*EXTRACT PROVIDED*
>>>

[gdal-dev] [update] Re: Travis CI continuous integration service for GDAL

Even Rouault even.rouault at mines-paris.org
Sat Oct 13 16:02:52 PDT 2012


Just a quick follow-up.

I've just received the first pull request ( 
https://github.com/OSGeo/gdal/pull/1 ) and managed to merge it and commit it 
to SVN with the following (based on your below advice) :

git checkout trunk
git svn rebase
git checkout -b nas-fixes
git pull https://github.com/jef-n/gdal nas-fixes
git rebase -i trunk  # here I've "merged" a few commits into single ones (for 
commits that fixed previous commits)

# compile, test, etc...

git checkout trunk
git merge nas-fixes
git svn dcommit --dry-run # just to be sure
git show first_hash..last_hash # just to be sure
git svn dcommit

The only annoying (but logical) thing is that I appear as the committer of the 
changes, instead of the original author. Perhaps there would be an automated 
way of adding the original git commiter name in the SVN commit message to keep 
proper attribution.

<<<

*EXERCISE 1*
Using the gdal-dev message, give short answers to these:
(a) On what date was the message sent?
(b) From which address was the nas-fixes branch pulled?
(c) Who appears as the committer of the changes, according to the last paragraph?
*EXERCISE 2*
List every command in the gdal-dev message that begins with "git svn", in order and without any trailing comments.

*DATA EXTRACT*
>>>

starts 0.35 eV above the latter, and no barrier between those two was calculated.", "eV": {"r²SCAN+rVV10": 1.24, "HSE06-D3(BJ)": 1.3, "rev-vdW-DF2": 1.11, "RPBE": 0.73, "ωB97M-V": 1.29}, "agreement": "The slab's 4 methods with dispersion span 0.19 eV, or 15% of r²SCAN+rVV10's value.", "zero_point_term_to_add_eV": {"r²SCAN+rVV10": -0.03}}, {"quantity": "saddle's energy from the gas, for a part of the step", "definition": "The energy of the saddle less that of the reactants apart. It's negative where the saddle lies below the gas's level.", "eV": {"r²SCAN+rVV10": 0.03, "HSE06-D3(BJ)": -0.21, "rev-vdW-DF2": 0.05, "RPBE": 0.96, "ωB97M-V": 0.01}, "agreement": "The slab's 4 methods with dispersion disagree on the sign, and span 0.26 eV.", "zero_point_term_to_add_eV": {"r²SCAN+rVV10": -0.03}}, {"quantity": "reverse barrier", "definition": "The energy of the saddle less that of the path's end.", "eV": {"r²SCAN+rVV10": 0.67, "HSE06-D3(BJ)": 0.82, "rev-vdW-DF2": 0.61, "RPBE": 0.29, "ωB97M-V": 0.7}, "agreement": "The slab's 4 methods with dispersion span 0.21 eV, or 31% of r²SCAN+rVV10's value.", "zero_point_term_to_add_eV": {"r²SCAN+rVV10": -0.02}}, {"quantity": "largest rise", "definition": "Each method's own largest rise from one state to a later one, between the reactants and the products, among the states that it calculated. In r²SCAN+rVV10 it's from the adsorbed complex to the saddle.", "eV": {"r²SCAN+rVV10": 1.24, "HSE06-D3(BJ)": 1.3, "rev-vdW-DF2": 1.11, "RPBE": 0.96, "ωB97M-V": 1.29}, "agreement": "The slab's 4 methods with dispersion span 0.19 eV, or 15% of r²SCAN+rVV10's value.", "zero_point_term_to_add_eV": {"r²SCAN+rVV10": -0.03}}, {"quantity": "adsorption energy", "definition": "The energy of the adsorbed complex less that of the reactants apart. It's negative where the gas binds, before it reacts. In that state a ligand has slipped on its centre (Mg73–C84, Mg73–C87 and Mg73–C88 parted). Only places near the reacting sites were searched.", "eV": {"r²SCAN+rVV10": -1.21, "HSE06-D3(BJ)": -1.51, "rev-vdW-DF2": -1.06, "RPBE": 0.23, "ωB97M-V": -1.28}, "agreement": "The slab's 4 methods with dispersion agree on the sign, and span 0.45 eV, or 37% of r²SCAN+rVV10's value. RPBE, without dispersion, has the opposite sign to r²SCAN+rVV10.", "zero_point_term_to_add_eV": {"r²SCAN+rVV10": 0.0}}, {"quantity": "reaction energy", "definition": "The energy of the path's end less that of the reactants apart. It's negative where the step releases energy. The product is the minimum in which this path ends, and may not be the lowest.", "eV": {"r²SCAN+rVV10": -0.64, "HSE06-D3(BJ)": -1.03, "rev-vdW-DF2": -0.56, "RPBE": 0.67, "ωB97M-V": -0.69}, "agreement": "The slab's 4 methods with dispersion agree on the sign, and span 0.47 eV, or 73% of r²SCAN+rVV10's value. RPBE, without dispersion, has the opposite sign to r²SCAN+rVV10.", "zero_point_term_to_add_eV": {"r²SCAN+rVV10": -0.01}}], "notes": ["Where two minima follow each other on the path, the saddle between them wasn't located. They can differ in conformation or in bonding.", "No rate is given, since the barrier or the vibrations that were calculated don't support one."], "states": {"about": "All of these are r²SCAN+rVV10's, unless a key names another method. An atom's number is its place in the cell, and a bonded neighbour is any atom within about 1.3 times the sum of the covalent radii, which at a saddle can be a mere contact. Energies count from the surface before the step, with any arriving gas far away. An imaginary wavenumber is from DFT's curvature along a direction that the optimiser's model gave, so its size is a lower limit. A slab's gap and edges are those of the whole thin slab at its k-points, surface states and underside included, so they aren't the material's own. Those points omit Γ, so they can overstate even the slab's gap, and serve only to compare states. Where a molecule has no bound empty level, its LUMO is a state of its box. The dipole is the whole cell's, and is positive where its positive end is on top.", "in_order": [{"state": "the surface before the step", "is": "a minimum", "bonded_neighbours_Å": {"P2": "Ga5 2.31, Ga4 2.31, Ga14 2.37", "Ga5": "P2 2.31, P3 2.31, P17 2.32"}, "bader_charges_e": {"P2": -0.8, "Ga5": 0.84}, "gap_eV": {"r²SCAN+rVV10": 1.87, "HSE06-D3(BJ)": 2.34}, "band_edges_from_the_vacuum_eV": {"r²SCAN+rVV10": {"highest_filled": -5.8, "lowest_empty": -3.92}, "HSE06-D3(BJ)": {"highest_filled": -6.03, "lowest_empty": -3.69}}, "dipole_e_Å": -0.25}, {"state": "the arriving gas", "is": "a molecule of MgC₁₀H₁₀", "lengths_Å": {"Mg73–C74": 2.32, "Mg73–C75": 2.32, "Mg73–C76": 2.32, "Mg73–C77": 2.32, "Mg73–C78": 2.32}, "bonded_neighbours_Å": {"Mg73": "10 C at 2.32 to 2.32", "C74": "H79 1.08, C78 1.42, C75 1.42, Mg73 2.32", "C75": "H80 1.08, C76 1.42, C74 1.42, Mg73 2.32", "C76": "H81 1.08, C75 1.42, C77 1.42, Mg73 2.32", "C77": "H82 1.08, C78 1.42, C76 1.42, Mg73 2.32", "C78": "H83 1.08, C74 1.42, C77 1.42, Mg73 2.32"}, "bader_charges_e": {"Mg73": 1.71, "C74": -0.2, "C75": -0.2, "C76": -0.2, "C77": -0.2, "C78": -0.2}, "homo_lumo_gap_eV": {"r²SCAN+rVV10": 5.24, "HSE06-D3(BJ)":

<<<

*EXERCISE OUTPUT 1*
(a) Sat Oct 13, 2012
(b) https://github.com/jef-n/gdal
(c) The writer of the message, instead of the original author

*EXERCISE OUTPUT 2*
- git svn rebase
- git svn dcommit --dry-run
- git svn dcommit